Hypothetical Application

Say we work for a company which wants to build a Hydroelectric generating station in Brazil. The station will be highly profitable if successful, however if Brazilian electricity prices fall while constructing the station, our company may incur substantial losses. Since this is a sizable investment for our company, this risk may preclude us from making this investment unless we can hedge the risk.

In this case we can hedge our risk by selling a Single-Tranche Synthetic CDO on a portfolio of bonds issued by Brazilian electricity producers. By entering into this Synthetic CDO, if the Brazilian electricity producing industrial sector does well, so will our Hydroelectric station. We therefore earn our expected profit, less our insurance payments. If the industry experiences trouble, we will incur losses on our station, but these losses are mitigated by payments received on our short Synthetic CDO. Note, since this entails us buying CDS on the bonds, without owning them, this is often termed a naked purchase of CDS. This term is not apt, however, because we are hedging our economic interest in the health of the Brazilian electricity producing industry.
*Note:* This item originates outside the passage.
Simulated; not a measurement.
{"formula": "Pt2SnS6", "space_group": "C2/m", "property": "point defect", "of": {"defect": "S vacancy", "site": ["S", "4i", 0.3257, 0, 0.9016]}, "method": {"name": "HSE06 supercell at one k-point, with the atoms held where r²SCAN+rVV10 left them after a search in PBEsol, and corrected for its size", "program": "VASP 6.6.1, with our DFT code for the band gap and the permittivities, and pydefect 0.10.1 for the correction", "known_error": "Seven anion vacancies' levels were 0.5 eV from measured ones on average."}, "notes": ["Charges from +2 to −2 were calculated, in a supercell of 54 atoms whose images lie 10.7 Å apart. There, at one mean-value k-point, away from Γ, VASP relaxed 16 defect structures with PBEsol, and then, with r²SCAN+rVV10, the best at each charge that the defect held. A relaxation stops, often at its first step in the second functional, once it is predicted to gain under 4 meV more in the first or 8 meV in the second, and that gain is counted. One that runs out of steps may have up to 50 meV left. The size correction (after Kumagai and Oba) uses a static permittivity of 6.4 to 16.0 by axis. Of three sites it is on the one that is lowest at a charge of +2, by 0.42 and 0.46 eV in PBEsol. Its other charges were started only there, and on another site its levels may differ.", "The remaining notes are on the crystal's structure and ground state.", "The gap in r²SCAN+rVV10 is typically 20 to 30% too narrow, by our tests."], "caution": "Some of these results are doubtful; see the notes after them.", "structure": {"cell": {"a": 11.417, "b": 3.579, "c": 9.937, "beta": 113.78}, "sites": [["Pt", "4i", 0.3312, 0, 0.6641], ["Sn", "2a", 0, 0, 0], ["S", "4i", 0.0165, 0, 0.2647], ["S", "4i", 0.3206, 0, 0.42], ["S", "4i", 0.3257, 0, 0.9016]], "relaxed_in": "r²SCAN+rVV10", "starting_structure": "a calculated one from the Alexandria database"}, "values": {"host_band_gap_eV": 1.93, "stable_charges": [2, 1, 0, -1], "further_charges_may_be_stable": true, "transition_levels": [{"charges": "+2/+1", "above_valence_band_eV": 0.02, "below_conduction_band_eV": 1.91}, {"charges": "+1/0", "above_valence_band_eV": 1.31, "below_conduction_band_eV": 0.62}, {"charges": "0/-1", "above_valence_band_eV": 1.79, "below_conduction_band_eV": 0.14}]}, "ground_state": {"method": "r²SCAN+rVV10", "program": "our DFT code", "energy_above_hull_meV_per_atom": 0, "magnetic_order": "none"}, "notes_on_the_results": {"notes": ["VASP then ran HSE06 on five of the defect's structures and on the perfect cell, with the atoms held. Those are the states that were stable in r²SCAN or might become so, and the hybrid hasn't tested any other charge. The valence-band top is the perfect cell's highest level, moved by r²SCAN's step from its k-point to the true top, and the gap of 1.9 eV is HSE06's by our DFT code. These values leave out spin–orbit coupling, which widens the ground state's gap by 0.02 eV.", "As the Fermi level rises through the gap, the defect's charge seems to go from +2 to +1, then 0, then −1. (+2/+1) lies 0.02 eV above the valence-band top and 1.91 eV below the conduction-band bottom. (+1/0) lies 1.31 eV above the valence-band top and 0.62 eV below the conduction-band bottom. (0/−1) lies 1.79 eV above the valence-band top and 0.14 eV below the conduction-band bottom.", "Counting from the valence-band top, the study from r²SCAN+rVV10's energies, in the same gap, has (+2/+1) at 0.13 eV; (+1/0) at 1.18 eV; (0/−1) at 1.66 eV.", "At a charge of +2, its nearest Pt (at first 2.39 Å away) moves about 0.1 Å outwards, and its 2 nearest Sn (at first 2.56 Å away) move about 0.2 Å outwards. At a charge of +1, with one unpaired electron and 83% of the atoms' spin on one Pt and one S, its nearest Pt (at first 2.39 Å away) moves about 0.05 Å outwards, and its 2 nearest Sn (at first 2.56 Å away) move about 0.2 Å outwards. At a charge of 0, its nearest Pt (at first 2.39 Å away) moves about 0.05 Å inwards, and its 2 nearest Sn (at first 2.56 Å away) move by up to 0.2 Å outwards and 0.1 Å inwards. At a charge of −1, with one unpaired electron and 68% of the atoms' spin on one Pt and one S, its nearest Pt (at first 2.39 Å away) moves by under 0.05 Å on average, and its 2 nearest Sn (at first 2.56 Å away) move by up to 0.3 Å outwards and 0.6 Å inwards.", "That near the valence-band top, and at so high a charge, (+2/+1) may not lie in the gap at all, given the error of the correction for the cell's size.", "The study in r²SCAN has these doubts, which the hybrid hasn't tested. A separate search, for the crystal's doping limits, found this defect lower, with a formation energy at the valence-band top of 3.11 eV at a charge of −1 and 5.11 eV at −2, though perhaps on another site. So a stable charge or a level may be missing or wrong here."]}, "run_times": {"this_property": ["Our DFT code, r²SCAN single point, 2 runs (9 atoms): 9 s (54 k-points) and 17 s (240 k-points) on 4 vCPUs (AMD EPYC).", "Our DFT code, r²SCAN single point with band energies, 4 runs (9 atoms, 54 k-points): from 10 s (bands at 15 k-points) to 17 s (bands at 103 k-points) on 4 vCPUs (AMD EPYC), summing to 50 s.", "Our DFT code, HSE06 single point with band energies (9 atoms, 120 k-points, bands at 8 k-points): 2.9 min on 16 vCPUs (Intel Xeon).", "Our DFT code, r²SCAN single point with band energies (9 atoms, 135 k-points, bands at 4 k-points): 14 s on 4 vCPUs (Intel Xeon).", "Our DFT code, r²SCAN DFPT Γ-point phonons, permittivity and Born charges with their ground state (9 atoms, 120 k-points, further k-points of its own for the field's response): 1.8 min on 16 vCPUs (Intel Xeon).", "pydefect, finite-size charge corrections, 20 runs: 2 to 3 s each on 4 vCPUs, summing to 47 s.", "Its runs, timed or not, include those on the perfect crystal, and the semilocal search for the defect's structures."]}}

Importantly, since this is a Synthetic CDO we don't have to worry about obtaining actual ownership of the underlying bonds. Buying the bonds may be troublesome if Brazilian markets for the bonds are illiquid, causing high transaction costs.



The settlement of a CDS can be complicated if there are many CDS written on a particular security. Then, usually, an auction is held to determine the value of the defaulted security so settlement may be done in cash instead of transferring ownership of the defaulted bond.